[Web-SIG] Random thoughts

Tue Nov 4 21:01:15 EST 2003

On 04 November 2003, David Fraser said:
> However, we should deal with uploaded files differently here - they 
> could be huge! You dno't want them read in automatically.

I'm pretty happy with the solution I came up with for Quixote 0.5.1: a
subclass of HTTPRequest, HTTPUploadRequest, specialized to handle
"multipart/form-data" requests (which are mainly used for uploads, hence
the name of the class).  From upload.py in the Quixote distribution:

class HTTPUploadRequest (HTTPRequest):
    """
    Represents a single HTTP request with Content-Type
    "multipart/form-data", which is used for HTTP uploads.  (It's
    actually possible for any HTML form to specify an encoding type of
    "multipart/form-data", even if there are no file uploads in that
    form.  In that case, you'll still get an HTTPUploadRequest object --
    but since this is a subclass of HTTPRequest, that shouldn't cause
    you any problems.)

    When processing the upload request, any uploaded files are stored
    under a temporary filename in the directory specified by the
    'upload_dir' instance attribute (which is normally set, by
    Publisher, from the UPLOAD_DIR configuration variable).
    HTTPUploadRequest then creates an Upload object which contains the
    various filenames for this upload.

    Other form variables are stored as usual in the 'form' dictionary,
    to be fetched later with get_form_var().  Uploaded files can also be
    accessed via get_form_var(), which returns the Upload object created
    at upload-time, rather than a string.

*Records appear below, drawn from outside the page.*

Relaxed structures: Cd2Hg2SeTe3

In Cd2Hg2SeTe3, one Se atom in 4 was replaced by As or I. All runs used one cell of 32 atoms, in which the atoms and the lattice relaxed.

As substituting for Se in Cd2Hg2SeTe3 (P3m1), 1 in 4, spin-polarized, relaxed in PBEsol (GPAW):
{"group": "P3m1", "cell": {"a": 9.011, "c": 14.861}, "sites": [["As", "1a", 0, 0, 0.9375], ["Cd", "1a", 0, 0, 0.2473], ["Cd", "1b", "1/3", "2/3", 0.5074], ["Cd", "3d", 0.0028, 0.5014, 0.2475], ["Cd", "3d", 0.3348, 0.1674, 0.5019], ["Hg", "1a", 0, 0, 0.7662], ["Hg", "1b", "1/3", "2/3", 0.9843], ["Hg", "3d", 0.3177, 0.1589, 0.9894], ["Hg", "3d", 0.5021, 0.0041, 0.7626], ["Se", "3d", 0.5019, 0.0039, 0.9404], ["Te", "1a", 0, 0, 0.4363], ["Te", "1b", "1/3", "2/3", 0.1778], ["Te", "1b", "1/3", "2/3", 0.6951], ["Te", "3d", 0.0025, 0.5012, 0.4363], ["Te", "3d", 0.3324, 0.1662, 0.6896], ["Te", "3d", 0.3351, 0.1676, 0.1817]]}

I substituting for Se in Cd2Hg2SeTe3 (P3m1), 1 in 4, spin-polarized, relaxed in PBEsol (GPAW):
{"group": "P3m1", "cell": {"a": 9.168, "c": 14.811}, "sites": [["Cd", "1a", 0, 0, 0.2464], ["Cd", "1b", "1/3", "2/3", 0.5013], ["Cd", "3d", 0.3336, 0.1668, 0.5014], ["Cd", "3d", 0.5, 0, 0.2495], ["Hg", "1a", 0, 0, 0.7297], ["Hg", "1b", "1/3", "2/3", 0.9962], ["Hg", "3d", 0.0039, 0.5019, 0.7568], ["Hg", "3d", 0.3756, 0.1878, 0.9959], ["I", "1a", 0, 0, 0.9386], ["Se", "3d", 0.0059, 0.503, 0.9379], ["Te", "1a", 0, 0, 0.4374], ["Te", "1b", "1/3", "2/3", 0.1872], ["Te", "1b", "1/3", "2/3", 0.6914], ["Te", "3d", 0.0001, 0.5001, 0.4389], ["Te", "3d", 0.3345, 0.1673, 0.1854], ["Te", "3d", 0.3405, 0.1702, 0.6916]]}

    Eg. if your upload form contains this:
      <input type="file" name="upload">

    then, when processing the form, you might do this:
      upload = request.get_form_var("upload")

    after which you could open the uploaded file immediately:
      file = open(upload.tmp_filename)

    or move it to a more permanent home before doing anything with it:
      permanent_name = os.path.join(permanent_upload_dir,
                                    upload.base_filename)
      os.rename(upload.tmp_filename, permanent_name)
    """

Even though this design was fairly strongly motivated by backwards
compatibility concerns, it turns out to be pretty neat and elegant.  The
request body isn't read until Quixote's Publisher calls
request.process_inputs(), which means that Quixote can still return
certain types of error response (mainly 404 "not found" or 403 "access
denied") before it reads that potentially huge upload.  And the uploaded
file is written to disk with a secure temporary name, so the application
can rename it, read it, or whatever without worrying about sudden leaps
in memory consumption.

        Greg
-- 
Greg Ward <gward at python.net>                         http://www.gerg.ca/
Hand me a pair of leather pants and a CASIO keyboard -- I'm living for today!